Like father like son November 27, 2005Posted by BiB in Uncategorized.
Enslaved as I am to the BBC, relying on them to create at my desk some corner of a foreign field that is for ever England, I hereby link to this amusing and bemusing piece on Ramzan Kadyrov and his vision for the future of Chechnya. Quotes such as, “Soon [Chechnya] will be the safest place in the world – people will be coming here on holiday,” have to be read to be believed, and make me think that Chechens must indeed have a Russian soul and should give up the independence ghost once and for all. What this piece and the related From Our Own Correspondent report do underline, though, is that there is a semblance of security returning to Chechnya, which must, no doubt, largely be put down to Kadyrov junior and his crowd of happy bandits. He has inherited his fiefdom, of course, from his father, Akhmad, who was blown up in May 2004 in what must surely vie for the least-surprising-political-assassination-ever title. Mr. Kadyrov senior was a strongman par excellence, and loyal to Moscow to the last, and his son (also a rebel originally) has now become equally obsequious to his master in the Kremlin. Both are utterly nefarious characters and junior would be well-advised by the no doubt soon-to-be-inundated Chechnya Tourist Board (motto: Visit the Land of Grenade-Launchers and Smiles) to never, ever appear in public if the wallet-happy tourists are ever to appear. He oozes thuggery, which is, I suppose, not that surprising when you think of the kind of place Chechnya has become.

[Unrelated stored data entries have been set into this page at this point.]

{"formula": "Ba(AsF6)F", "sg": "P-1", "case": "valence-band holes", "xc": "HSE06 with spin–orbit coupling", "S (300 K, doping 1e+18 cm⁻³) [μV/K]": 712, "S (300 K, doping 1e+19 cm⁻³) [μV/K]": 513, "S (300 K, doping 1e+20 cm⁻³) [μV/K]": 313, "S (300 K, doping 1e+21 cm⁻³) [μV/K]": 99}
{"formula": "Bi3AsS6", "sg": "P21/m", "case": "valence-band holes", "xc": "r²SCAN with spin–orbit coupling", "remark": "The undoped crystal's own electrons and holes change the coefficient by 10 μV/K or more up to 10¹⁸ per cm³ at 600 K and up to 10²⁰ at 900 K, and the second set's often at heavier doping and lower temperature too. Those values, of which some even have their sign reversed, hang on the gap, and on giving electrons and holes the same relaxation time. r2SCAN usually makes a gap too narrow. HSE06 gives these bands a gap of 0.95 eV", "S (300 K, doping 1e+18 cm⁻³) [μV/K]": 631, "S (300 K, doping 1e+19 cm⁻³) [μV/K]": 433, "S (300 K, doping 1e+20 cm⁻³) [μV/K]": 236, "S (300 K, doping 1e+21 cm⁻³) [μV/K]": 55}
{"formula": "Sr3In(BO3)3", "sg": "R-3", "case": "n-type carriers", "xc": "HSE06 with spin–orbit coupling", "S (300 K, doping 1e+18 cm⁻³) [μV/K]": -423, "S (300 K, doping 1e+19 cm⁻³) [μV/K]": -231, "S (300 K, doping 1e+20 cm⁻³) [μV/K]": -79}
{"formula": "CoGa3", "sg": "P42/mnm", "case": "valence-band holes", "xc": "r²SCAN with spin–orbit coupling", "remark": "The undoped crystal's own electrons and holes change the coefficient by 10 μV/K or more up to 10²¹ per cm³ at 300 K, up to 10²¹ at 600 K and up to 10²¹ at 900 K, and the second set's often at heavier doping and lower temperature too. Those values, of which some even have their sign reversed, hang on the overlap, and on giving electrons and holes the same relaxation time", "S (300 K, doping 1e+18 cm⁻³) [μV/K]": -6, "S (300 K, doping 1e+19 cm⁻³) [μV/K]": -6, "S (300 K, doping 1e+20 cm⁻³) [μV/K]": -6, "S (300 K, doping 1e+21 cm⁻³) [μV/K]": -8}
{"formula": "Ge2SiS6", "sg": "Ibam", "case": "valence-band holes", "xc": "r²SCAN with spin–orbit coupling", "S (300 K, doping 1e+18 cm⁻³) [μV/K]": 579, "S (300 K, doping 1e+19 cm⁻³) [μV/K]": 382, "S (300 K, doping 1e+20 cm⁻³) [μV/K]": 193, "S (300 K, doping 1e+21 cm⁻³) [μV/K]": 57}
{"formula": "Sr6BiAl(BO3)6", "sg": "R-3", "case": "n-type carriers", "xc": "HSE06 with spin–orbit coupling", "remark": "The electrons are so heavy that they may hop rather than move in bands, which the calculation assumes", "S (300 K, doping 1e+18 cm⁻³) [μV/K]": -718, "S (300 K, doping 1e+19 cm⁻³) [μV/K]": -519, "S (300 K, doping 1e+20 cm⁻³) [μV/K]": -320, "S (300 K, doping 1e+21 cm⁻³) [μV/K]": -111}
{"formula": "ZnPdPt2O6", "sg": "Cmmm", "case": "valence-band holes", "xc": "r²SCAN with spin–orbit coupling", "remark": "The undoped crystal's own electrons and holes change the coefficient by 10 μV/K or more up to 10¹⁹ per cm³ at 900 K, and the second set's often at heavier doping and lower temperature too. Those values hang on the gap, and on giving electrons and holes the same relaxation time. r2SCAN usually makes a gap too narrow. HSE06 gives these bands a gap of 2.18 eV", "S (300 K, doping 1e+18 cm⁻³) [μV/K]": 665, "S (300 K, doping 1e+19 cm⁻³) [μV/K]": 467, "S (300 K, doping 1e+20 cm⁻³) [μV/K]": 273, "S (300 K, doping 1e+21 cm⁻³) [μV/K]": 92}
{"formula": "TiS2", "sg": "R-3m", "case": "holes", "xc": "r²SCAN with spin–orbit coupling", "remark": "The undoped crystal's own electrons and holes change the coefficient by 10 μV/K or more up to 10¹⁹ per cm³ at 300 K, up to 10²⁰ at 600 K and up to 10²⁰ at 900 K, and the second set's often at heavier doping and lower temperature too. Those values hang on the gap, and on giving electrons and holes the same relaxation time. r2SCAN usually makes a gap too narrow. HSE06 gives these bands a gap of 0.61 eV", "S (300 K, doping 1e+18 cm⁻³) [μV/K]": 188, "S (300 K, doping 1e+19 cm⁻³) [μV/K]": 226, "S (300 K, doping 1e+20 cm⁻³) [μV/K]": 104, "S (300 K, doping 1e+21 cm⁻³) [μV/K]": 36}
{"formula": "In2AlAs3", "sg": "I-4m2", "case": "electrons", "xc": "HSE06 with spin–orbit coupling", "S (300 K, doping 1e+18 cm⁻³) [μV/K]": -166, "S (300 K, doping 1e+19 cm⁻³) [μV/K]": -50}
{"formula": "beta-cadmium diphosphide", "sg": "P43212", "case": "valence-band holes", "xc": "r²SCAN with spin–orbit coupling", "S (300 K, doping 1e+18 cm⁻³) [μV/K]": 610, "S (300 K, doping 1e+19 cm⁻³) [μV/K]": 413, "S (300 K, doping 1e+20 cm⁻³) [μV/K]": 227, "S (300 K, doping 1e+21 cm⁻³) [μV/K]": 76}
{"formula": "Rb2PdI2Br4", "sg": "I4/mmm", "case": "n-type carriers", "xc": "r²SCAN with spin–orbit coupling", "remark": "The undoped crystal's own electrons and holes change the coefficient by 10 μV/K or more up to 10¹⁹ per cm³ at 600 K and up to 10¹⁹ at 900 K, and the second set's often at heavier doping and lower temperature too. Those values hang on the gap, and on giving electrons and holes the same relaxation time. r2SCAN usually makes a gap too narrow. HSE06 gives these bands a gap of 0.85 eV", "S (300 K, doping 1e+18 cm⁻³) [μV/K]": -392, "S (300 K, doping 1e+19 cm⁻³) [μV/K]": -206, "S (300 K, doping 1e+20 cm⁻³) [μV/K]": -81, "S (300 K, doping 1e+21 cm⁻³) [μV/K]": -22}
{"formula": "Ba4SnF10", "sg": "I4/m", "case": "electrons", "xc": "HSE06 with spin–orbit coupling", "S (300 K, doping 1e+18 cm⁻³) [μV/K]": -609, "S (300 K, doping 1e+19 cm⁻³) [μV/K]": -411, "S (300 K, doping 1e+20 cm⁻³) [μV/K]": -223, "S (300 K, doping 1e+21 cm⁻³) [μV/K]": -80}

What Kadyrov junior also exemplifies is that it ain’t a good idea for a son to inherit the leadership of a country (or constituent republic) on his father’s death. A number of poor examples spring to mind. Syria. Azerbaijan (delighted to see the protests there. Hoping it will lead to the Oil-Rig Revolution and encourage Belarusians next year). The Democratic Republic of Congo (Zaire had such a ring to it, in comparison. I know Joseph is better than Laurent, but still). (I know I could make a cheap jibe at America’s expense here. I’ll desist.) Yet the Russians daren’t unleash democracy in Chechnya for fear of whom it might return. This is Moscow’s dilemma, and is undoubtedly a real one. The wars there have so radicalised opinions that any political stability can only be the haziest of fantasies. Moscow has its convenient rent-o-thug for now. What happens when his job is done?